It pays not to be too attractive – if you're a woman looking for a job By Sean O'Grady


 Looks matter if you want to get a job – but it may only help you if you're a handsome man rather than a pretty woman.


Prison officer Amit Kajla won a case for unfair dismissal against the Prison Service in 2009.


 According to research presented at the Royal Economic Society's conference this week, good-looking women are being discriminated against by female recruiters. Attractive women are better off omitting their photograph from a CV since it decreases their chances of a getting a response by 20 to 30 per cent, the study found.
 Two Israeli academics, Bradley Ruffle and Ze'ev Shtudiner, sent more than 5,000 CVs to over 2,500 advertised job openings.
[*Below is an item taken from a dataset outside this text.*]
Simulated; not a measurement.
{"formula": "Zr3Ni2RhZn3", "space_group": "P-62m", "property": "plasma frequency and Fermi velocity", "method": {"name": "r²SCAN", "program": "The DFT code and BoltzTraP2 26.3.1", "known_error": "In our tests on 28 metals, its plasma frequencies missed the measured ones by 13% in the median and were mostly too high, most of all in the magnets Fe and FeSn, at 1.7 and 2.6 times the measured."}, "notes": ["BoltzTraP2 interpolated the bands from 315 irreducible k-points. The sums over the Fermi surface are at 300 K, without spin–orbit coupling. The plasma frequency is Drude's, unscreened. All electrons are taken to have one mean free path λ, which isn't calculated. Correlations that make electrons heavier are left out."], "values": {"plasma_frequency_eV": 3.4, "rms_fermi_velocity_1e5_m_per_s": 3.26, "resistivity_times_mean_free_path_1e-16_ohm_m2": 14.6, "lowest_plasma_frequency_eV": 3.21, "highest_plasma_frequency_eV": 3.76, "resistivity_times_mean_free_path_along_best_axis_1e-16_ohm_m2": 12.3, "resistivity_times_mean_free_path_along_worst_axis_1e-16_ohm_m2": 16.2}, "structure": {"cell": {"a": 7.054, "c": 3.301}, "sites": [["Zr", "3f", 0.3941, 0, 0], ["Ni", "2d", "1/3", "2/3", 0.5], ["Rh", "1a", 0, 0, 0], ["Zn", "3g", 0.7192, 0, 0.5]], "relaxed_in": "r²SCAN", "starting_structure": "a calculated one from the Open Quantum Materials Database"}, "ground_state": {"method": "r²SCAN", "program": "dft", "energy_above_hull_meV_per_atom": 36, "magnetic_order": "none"}, "notes_on_the_results": {"notes": ["The plasma frequency is 3.21 eV in the ab plane and 3.76 along c, with a root mean square of 3.40. On their own k-mesh, these sums have 0.66 states per eV and atom at the Fermi level.", "The resistivity times λ is 16.2 × 10⁻¹⁶ Ω m² in the ab plane and 12.3 along c, with a harmonic mean of 14.6."]}, "run_times": {"this_property": ["r²SCAN single point with band energies (9 atoms, 432 k-points, bands at 64 k-points): 22 s on 4 vCPUs (AMD EPYC).", "r²SCAN single point with band energies, 4 runs (9 atoms, 432 k-points): from 9 s (bands at 154 k-points) to 21 s (bands at 320 k-points) on 16 vCPUs (AMD EPYC), summing to 54 s.", "BoltzTraP2, band interpolation and Boltzmann transport, 3 runs (9 atoms, 7 bands): from 3 s (64 irreducible k-points) to 4 s (315 irreducible k-points) on 4 vCPUs (Intel Xeon), summing to 10 s.", "Together these used 17 vCPU-minutes."]}}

For each application they sent two CVs, one without a picture and the other containing a picture of either an attractive-looking man or woman or a plain-looking man or woman.
 The economists found that 20 per cent of the attractive men received a response to their applications, compared with 14 per cent of men who did not include a picture and 9 per cent who had less-than ideal looks. However, attractive women were called to be interviewed for a position less often than both plain-looking women or women who had no picture on their resumé. Women who attached no picture to their CV were 22 per cent more likely to receive a response than women with a plain picture – and 30 per cent more likely than women with an attractive picture.
 The researchers then conducted a post-experiment survey in which they spoke to the person at the company who screens candidates. That person was female in 24 of the 25 companies they interviewed. "Moreover, these women were young and typically single (67 per cent), qualities more likely to be associated with a jealous response when confronted with a young, attractive competitor in the workplace," the researchers wrote. "Indeed, the evidence points to female jealousy of attractive women in the workplace as a primary reason for their penalisation in recruitment." This helps to explain the double standard.
 They added: "These findings on penalisation of attractive women contradict current psychology and organisational behaviour research on beauty, which associates attractiveness with almost every conceivable positive trait and disposition."
 The economists worked in Israel because including a photograph with a job application is seen as normal there. Doing so is rare in Britain, which may be just as well for the more comely female job hunters.
 Carmen Watson, managing director of recruitment at Pertemps Recruitment Partnership, said: "I'm not even aware of people putting their pictures on their CVs. I couldn't remember the last time we saw one. At the end of the day, we are looking for the right people for the right job and the right job for the right people, irrespective of gender."

When looks get in the way

* Prison officer Amit Kajla won a case for unfair dismissal against the Prison Service in 2009 after her boss criticised her for being "glammed up" and commented on her "snug-fitting" uniform.
 The 22-year-old said she was forced to resign from HMP Brinsford, near Wolverhampton, after she was mocked by staff for adapting her clothing to fit her petite frame.
 The tribunal ruling stated: "If she was not the young, attractive woman that she is, he would not have treated her in the way he did."
* Lawyers working for 33-year-old banker Debrahlee Lorenzana claimed she was fired by Citibank in New York because her bosses "couldn't handle their libidos".
 She was told not to wear high heels because they drew attention to her figure and stopped the men around her from working, according to a lawsuit filed in June 2010. The case was eventually dismissed.
 "I can't help it that I have curves," Ms Lorenzana said at the time, "and I'm not going to go eat and gain 50 or 100 pounds because my job wants me to be the same size as everyone else."